My question is mainly along the lines of another post:
Surjectivity on stalks implies surjectivity on sheaves
I’m trying to prove that given a map of sheaves $\psi : \mathcal{F} \rightarrow \mathcal{G}$ the followings true:
$(\mathcal{Im}\psi)_p = \mathcal{G}_p$ for every p $\Rightarrow \mathcal{Im}(U) = \mathcal{G}(U)$ for any open subset U of X
I found a solution
https://www.math.arizona.edu/~cais/CourseNotes/AlgGeom04/Hartshorne_Solutions.pdf
Which states that $\psi$ is surjective iff $\mathcal{Im}\psi = \mathcal{G}$ iff $(\mathcal{Im}\psi)_p = \mathcal{G}_p$ For every p iff $\mathcal{Im}\psi_p = \mathcal{G}_p$ For every p iff $\psi_p$ is surjective
Most of this is fine, but why does step 2 hold? I.e why is it true that
$\mathcal{Im}\psi = \mathcal{G}$ Iff $(\mathcal{Im}\psi)_p = \mathcal{G}_p$ For every p
I can see why the forward implication holds but why the backward?
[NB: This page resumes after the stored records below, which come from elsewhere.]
These calculated values have been blurred a little, so none is exact.

For a system consisting of H diffusing interstitially in ordered crystalline InGaZnO$_4$ (P2/m, #10, q=+1), the approximate DFT-r2SCAN migration barrier ΔE$_m$ in all three dimensions (upper limit) is about 1.50 eV.
For the E$_m$ in the (0 1 0) plane (upper bound) of Co diffusing interstitially in ordered ferroelectric HfZrO$_4$ (Pc, #7, q=+3) (remark: At the highest saddle the closed shell isn't the lowest electronic state; If the spin changes on the way, to 2 unpaired electrons, the barrier in r2SCAN in the smaller cell could be as low as 3.18 eV; If the spin changes on the way, to 4 unpaired electrons, the barrier in r2SCAN could be as low as 2.86 eV; If the spin changes on the way, to 4 unpaired electrons, the barrier in HSE06 could be as low as 2.88 eV), approximate DFT-r2SCAN yields about 4.32 eV.
What does approximate DFT-r2SCAN give for the E$_m$ in the (2 0 $\bar{1}$) plane (upper bound) of Cl migration by the interstitial mechanism in Ga2O3 (C2/m, β-phase, charge +1)? about 2.09 eV.
Here the migration barrier ΔE$_m$ in all three dimensions (upper limit) for Co diffusing interstitially in monoclinic ZrO$_2$ (P2$_1$/c, #14, q=+2, unpaired electrons: 1) (remark: If the spin changes on the way, to 3 unpaired electrons, the barrier in r2SCAN could be as low as 2.90 eV; If the spin changes on the way, to 3 unpaired electrons, the barrier in HSE06 could be as low as 2.59 eV) is given by approximate DFT-r2SCAN as about 3.46 eV.
The migration barrier ΔE$_m$ in all three dimensions (upper limit) for N migration by the interstitial mechanism in InGaZnO4 (P2/m, ordered crystalline, charge -1), according to approximate DFT-r2SCAN, is 2.52 eV.
In the case of In diffusing interstitially in θ-Al$_2$O$_3$ (C2/m, #12, q=+1), the migration barrier ΔE$_m$ in all three dimensions (upper limit) from approximate DFT-r2SCAN is about 2.67 eV.
For Au diffusing interstitially in β-Ga$_2$O$_3$ (C2/m, #12, q=+1), we find the approximate DFT-r2SCAN E$_m$ in the (2 0 $\bar{1}$) plane (upper bound) to be about 1.99 eV.
Approximate DFT-r2SCAN predicts the E$_m$ in the (0 1 0) plane (upper bound) for vanadium diffusing interstitially in polar orthorhombic HfO$_2$ (Pca2$_1$, #29, q=+5) to be 2.56 eV.
Question: For B diffusing interstitially in polar orthorhombic HfO$_2$ (Pca2$_1$, #29, q=+3), what is the E$_m$ in the (0 1 0) plane (upper bound) in approximate DFT-r2SCAN? Answer: about 1.7 eV.
For the migration barrier ΔE$_m$ in all three dimensions (upper limit) of Cl migration by the vacancy mechanism in LiTaO3 (R3c, rhombohedral, on O's site, paired with a vacancy of O, charge +3) (remark: The guest and the vacancy have formal charges of one sign, so they may repel, and be kept together only by the definition), approximate DFT-r2SCAN yields about 1.39 eV.
Modelling C diffusing interstitially in polar orthorhombic HfO$_2$ (Pca2$_1$, #29, q=+4) with approximate DFT-r2SCAN, one finds that the migration barrier ΔE$_m$ in all three dimensions (upper limit) is about 2.2 eV.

The answer and comments in the post above didn’t seem to involve the fact any specific properties of the image sheaf (as was pointed out in the comments) and so the answer seemed weird (given that the statement shouldn’t hold for arbitrary sheafs F and G)
My questions are then
1) what is the proof for the reverse implication of the above mentioned step 2?
2) where (if at all) is there a mistake in the answer/comments in the above mentioned post? And if there are no mistakes, then where in both inclusions in the proof for the reverse implication are the hypotheses (that we are working in the image sheaf) used?
3) is there a more elegant approach to proving the initial surjectivity statement?